Comparison of performance and profitability based on feeding methods for cattle in confinement operations.

Date on Honors Thesis




Examining Committee Member

Amanda Davis, PhD, Advisor

Examining Committee Member

Shea Porr, PhD, Committee Member

Examining Committee Member

Michelle Santiago, PhD, Committee Member


The objective of this study was to evaluate performance and cost effectiveness of two feeding strategies for market steers fed in confinement. Thirty-six Angus based crossbred steers, belonging to a private producer, were used in this study. Steers were randomly allocated to one of two treatment feeding methods based on initial BW (305.8 ± 7.5 kg) and BCS (4.6). Steers in the first treatment group were fed once per day using a hand-fed ration (DHF; n = 18) while steers in the second group were fed using a self-feeder (SF; n = 18) ration with a Cargill Limiter. Body weight was recorded and average daily gain calculated at d 33, 62, and 92. Body condition score was recorded on d 24, 59, and 90. Feed, labor, hay and mineral intake, and bedding requirements were compared for each treatment to compare costs associated with feeding. Upon completion of the study steers were sold at market price and overall profit evaluated. Statistical analysis was performed using the Mixed procedure of SAS to determine effects of feeding method on performance variables including BW, BCS, and ADG. Overall ADG was greater for SF steers (SF = 3.55 versus DHF = 3.08; P = 0.01) throughout the study except for d 62-92 where ADG was similar between treatments (SF = 3.09 versus DHF = 3.31; P = 0.35). Body weight was similar throughout the study except on d 62, where BW tended to favor SF steers (412.0 versus 389.2 kg; P = 0.09). Average BCS was similar throughout the study except on d 59, SF steers had a higher BCS compared to DHF steers (SF = 5.6 versus DHF = 5.4; P = 0.04).

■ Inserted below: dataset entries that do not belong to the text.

Calculated properties

Within r²SCAN, Li substituting for Cd in double perovskite Ba2CdWO6 (space group Fm-3m) (1 in 4) (remark: doubtful) is found to have a substitution energy E<sub>sub</sub> of 0.36 eV. Within LDA, a tungsten atom occupying a silicon lattice site (site 2 of 2) in SiSe<sub>2</sub> (space group #14) (substitution level 1/8) (remark: doubtful: it includes the strain energy of another functional's geometry) is found to have a substitution energy E<sub>sub</sub> of 2.48 eV.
Simulation summary

At the PBE+D3(BJ) level, InTe in P63/mmc (-1.2% biaxial strain in the (0001) plane) shows a lattice parameter a of 4.258 angstrom, a unit cell dimension c of 17.67 angstrom, a density of 5.804 g/cm3, a mean nearest-neighbour distance of 2.815 angstrom, a shortest bond length from In to its first coordination sphere of 2.782 angstrom and a longest In bond length in the first coordination shell of 2.847 angstrom. When unstrained InTe (tetragonal, I4/mcm) is measured, the density is 6.29 g/cm³.

According to PBEsol, Li₅BiO in F4̄3m, cubic (under 8 GPa pressure) has a lattice parameter a of 7.265 angstrom, a density of 4.498 g/cm3, a mean nearest-neighbour distance of 2.031 angstrom, a shortest bond length from Li to its first coordination sphere of 1.638 angstrom, a longest Li bond length in the first coordination shell of 3.146 angstrom and a ΔV/V of -19.63 %.

At the PBE level, PbSnSe₂ in R3̄m, rhombohedral shows a lattice parameter a of 4.341 angstrom, a unit cell dimension c of 21.28 angstrom, a density of 6.939 g/cm3 and a mean nearest-neighbour distance of 3.055 angstrom.

According to PBE+D3(BJ), ScGaS3 in P3m1 (at 1.5 GPa) has a lattice parameter a of 3.663 angstrom, a unit cell dimension c of 8.728 angstrom, a density of 3.453 g/cm3, a mean nearest-neighbour distance of 2.342 angstrom, a longest S bond length in the first coordination shell of 2.475 angstrom and a ΔV/V of -3.127 %.

At the PBEsol level, BaMnSb₂ in I4/mmm, tetragonal shows a lattice parameter a of 4.373 angstrom, a unit cell dimension c of 24.03 angstrom, a density of 6.299 g/cm3 and a mean nearest-neighbour distance of 2.996 angstrom. In experiments on BaMnSb2 (I4/mmm), a = 4.53, c = 24.34 Å (diffraction).

According to PBEsol, W₃MoO₁₂ in I4mm, tetragonal (-1.2% biaxial strain parallel to (001)) has a lattice parameter a of 7.434 angstrom, a unit cell dimension c of 7.970 angstrom, a density of 6.330 g/cm3, a mean nearest-neighbour distance of 1.814 angstrom, a shortest bond length from Mo to its first coordination sphere of 1.727 angstrom and a longest Mo bond length in the first coordination shell of 1.877 angstrom.

According to PBEsol, Fe₃Ni₂ in Fmmm, orthorhombic (+0.5% biaxial strain parallel to (001)) has a lattice parameter a of 3.059 angstrom, a lattice parameter b of 3.776 angstrom, a unit cell dimension c of 18.82 angstrom, a density of 8.704 g/cm3, a mean nearest-neighbour distance of 2.401 angstrom and a shortest bond length from Fe to its first coordination sphere of 2.397 angstrom.

According to PBE+U, BaLaCr₂O₆ in Pmn2₁, orthorhombic has a lattice parameter a of 7.985 angstrom, a lattice parameter b of 5.566 angstrom and a unit cell dimension c of 5.570 angstrom.

According to PBEsol, LiAgCuSe₂ in C2/m, monoclinic has a lattice parameter a of 7.443 angstrom, a lattice parameter b of 6.698 angstrom, a unit cell dimension c of 5.341 angstrom, a density of 5.343 g/cm3, a mean nearest-neighbour distance of 2.537 angstrom and an angle β between the conventional lattice vectors a and c of 128.3 deg.

At the PBE+U level, Na2CoCrO4 in C2/c shows a lattice parameter a of 11.21 angstrom, a lattice parameter b of 5.941 angstrom, a unit cell dimension c of 5.139 angstrom and an angle β between the conventional lattice vectors a and c of 107.8 deg.

At the PBEsol level, In₂PbP₂ in Cmcm, orthorhombic shows a lattice parameter a of 3.225 angstrom, a lattice parameter b of 13.35 angstrom, a unit cell dimension c of 11.27 angstrom, a density of 6.830 g/cm3, a mean nearest-neighbour distance of 2.573 angstrom and a shortest bond length from In to its first coordination sphere of 2.636 angstrom.

According to rev-vdW-DF2, WMoSeTe₃ in P3m1, trigonal has a lattice parameter a of 3.478 angstrom, a unit cell dimension c of 13.81 angstrom, a density of 8.512 g/cm3 and a mean nearest-neighbour distance of 2.675 angstrom.

According to PBEsol, HfPtSi in Pnma (-1% biaxial strain in the (001) plane) has a lattice parameter a of 6.460 angstrom, a lattice parameter b of 3.826 angstrom, a unit cell dimension c of 7.552 angstrom, a density of 14.29 g/cm3, a mean nearest-neighbour distance of 2.541 angstrom and a shortest bond length from Hf to its first coordination sphere of 2.699 angstrom. Experimentally, HfPtSi (Pnma) has a = 6.55, b = 3.881, c = 7.505 Å (quoted from experiment, on the paper's own axes).

According to PBE, PtNiCu₆ in P4/mmm, tetragonal has a lattice parameter a of 3.682 angstrom, a unit cell dimension c of 7.277 angstrom, a density of 10.69 g/cm3, a mean nearest-neighbour distance of 2.552 angstrom, a shortest bond length from Cu to its first coordination sphere of 2.535 angstrom and a longest Cu bond length in the first coordination shell of 2.642 angstrom.

According to PBE+U, Eu₃La₃Al₂₂ in Cm, monoclinic has a lattice parameter a of 16.62 angstrom, a lattice parameter b of 4.428 angstrom, a unit cell dimension c of 16.60 angstrom and an angle β between the conventional lattice vectors a and c of 103.9 deg.

At the rVV10 level, Pb₃MgO₄ in P4/mmm, tetragonal shows a lattice parameter a of 3.547 angstrom, a unit cell dimension c of 11.03 angstrom, a density of 8.496 g/cm3 and a mean nearest-neighbour distance of 2.261 angstrom.

At the PBEsol level, Ge2Bi2SeSTe3 in Cm (at 8 GPa) shows a lattice parameter a of 12.74 angstrom, a lattice parameter b of 5.647 angstrom, a unit cell dimension c of 8.814 angstrom, a density of 7.844 g/cm3, a mean nearest-neighbour distance of 2.681 angstrom and a shortest bond length from Ge to its first coordination sphere of 2.408 angstrom.

According to PBE, WTiO₄ in Pmn2₁, orthorhombic has a lattice parameter a of 2.865 angstrom, a lattice parameter b of 9.614 angstrom, a unit cell dimension c of 4.812 angstrom, a density of 7.410 g/cm3, a mean nearest-neighbour distance of 1.951 angstrom and a shortest bond length from O to its first coordination sphere of 1.899 angstrom.

According to PBEsol, BaSrZr₂O₆ in P4/mmm, tetragonal (+2% biaxial strain parallel to (001)) has a lattice parameter a of 4.245 angstrom, a unit cell dimension c of 8.248 angstrom, a density of 5.623 g/cm3, a mean nearest-neighbour distance of 2.261 angstrom, a shortest bond length from Sr to its first coordination sphere of 2.923 angstrom and a longest Sr bond length in the first coordination shell of 3.002 angstrom.

According to PBE+U, Mn₂OF₃ in Imma, orthorhombic has a lattice parameter a of 6.325 angstrom, a lattice parameter b of 6.984 angstrom and a unit cell dimension c of 6.786 angstrom.

At the PBEsol level, molybdenum tetraboride in Immm, orthorhombic (+1% biaxial strain parallel to (001)) shows a lattice parameter a of 2.972 angstrom, a lattice parameter b of 5.002 angstrom, a unit cell dimension c of 5.748 angstrom, a density of 5.410 g/cm3, a mean nearest-neighbour distance of 1.860 angstrom and a shortest bond length from B to its first coordination sphere of 1.775 angstrom. Experimentally, unstrained MoB4 (hexagonal) has a density of 6.18 g/cm³ (theoretical density from lattice).

According to r2SCAN, Zn₂SeTe in P3m1, trigonal ([0001] axis strained uniaxially by -3.6%) has a lattice parameter a of 4.198 angstrom, a unit cell dimension c of 19.77 angstrom, a density of 5.569 g/cm3, a mean nearest-neighbour distance of 2.493 angstrom, a shortest bond length from Se to its first coordination sphere of 2.423 angstrom and a longest Se bond length in the first coordination shell of 2.514 angstrom.

At the PBE level, Ti2AlC MAX phase in P63/mmc (at 3 GPa) shows a lattice parameter a of 3.046 angstrom, a unit cell dimension c of 13.63 angstrom, a density of 4.084 g/cm3, a mean nearest-neighbour distance of 2.291 angstrom, a shortest bond length from Al to its first coordination sphere of 2.866 angstrom and a longest Al bond length in the first coordination shell of 3.046 angstrom. Experiment gives Ti2AlC (P63/mmc) at ambient pressure a = 3.04, c = 13.6 Å (powder, XRD) and a density of 4.11 g/cm³.

At the PBE level, Cr5FeAs3 in Imm2 shows a lattice parameter a of 6.949 angstrom, a lattice parameter b of 10.72 angstrom and a unit cell dimension c of 6.446 angstrom.

According to PBEsol, Zn₂Ga₃AlO₈ in R3̄m, rhombohedral has a lattice parameter a of 5.874 angstrom, a unit cell dimension c of 14.27 angstrom, a density of 5.781 g/cm3 and a mean nearest-neighbour distance of 1.951 angstrom.

At the PBE+U level, BaEu₂Zr₂Te₇ in Cccm, orthorhombic shows a lattice parameter a of 8.125 angstrom, a lattice parameter b of 27.40 angstrom and a unit cell dimension c of 7.919 angstrom.

At the PBE level, TiVO₄ in Pmc2₁, orthorhombic (-1% biaxial strain parallel to (001)) shows a lattice parameter a of 3.771 angstrom, a lattice parameter b of 8.708 angstrom, a unit cell dimension c of 5.958 angstrom, a density of 2.764 g/cm3, a mean nearest-neighbour distance of 1.816 angstrom and a shortest bond length from O to its first coordination sphere of 1.733 angstrom.

At the r2SCAN level, Zn4S3Se in Pm (+0.75% uniaxial strain along [001]) shows a lattice parameter a of 6.315 angstrom, a lattice parameter b of 3.841 angstrom, a unit cell dimension c of 6.724 angstrom, a density of 4.445 g/cm3, a mean nearest-neighbour distance of 2.347 angstrom and a shortest bond length from S to its first coordination sphere of 2.323 angstrom.

According to PBE, Ga₂AlN₃ in Cm, monoclinic (+1.5% biaxial strain parallel to (001)) has a lattice parameter a of 11.91 angstrom, a lattice parameter b of 3.235 angstrom, a unit cell dimension c of 7.494 angstrom, a density of 4.973 g/cm3, a mean nearest-neighbour distance of 1.940 angstrom and a shortest bond length from Al to its first coordination sphere of 1.900 angstrom.

According to PBE, VMoN₂ in P6₃/mmc, hexagonal has a lattice parameter a of 2.795 angstrom, a unit cell dimension c of 11.05 angstrom, a density of 7.772 g/cm3, a mean nearest-neighbour distance of 2.096 angstrom, a shortest bond length from V to its first coordination sphere of 2.066 angstrom and a longest V bond length in the first coordination shell of 2.066 angstrom.

According to PBE+D3(BJ), WMoS2Se2 in P3m1 (at 1.5 GPa) has a lattice parameter a of 3.198 angstrom, a unit cell dimension c of 24.45 angstrom, a density of 7.697 g/cm3, a mean nearest-neighbour distance of 2.452 angstrom, a shortest bond length from W to its first coordination sphere of 2.407 angstrom and a longest W bond length in the first coordination shell of 2.526 angstrom.

According to r2SCAN, petedunnite (CaZnSi2O6) in C2/c has a lattice parameter a of 9.814 angstrom, a lattice parameter b of 8.950 angstrom, a unit cell dimension c of 5.256 angstrom, a density of 3.854 g/cm3, a mean nearest-neighbour distance of 1.730 angstrom and an angle β between the conventional lattice vectors a and c of 105.9 deg. In experiments on it, a = 9.796, b = 8.978, c = 5.251 Å (X-ray diffraction, on the paper's own axes).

Data suggests that the use of a self-feeder may have affected the ADG and BCS of feeder steers in confinement. Partial budgeting analysis suggested that, daily hand-fed cattle were associated with greater labor requirement, and hay and mineral intake. However, overall, DHF steers were more economical to feed due to increased feed cost for SF steers. More data is needed to evaluate the effectiveness of self-limiters used in beef confinement operations.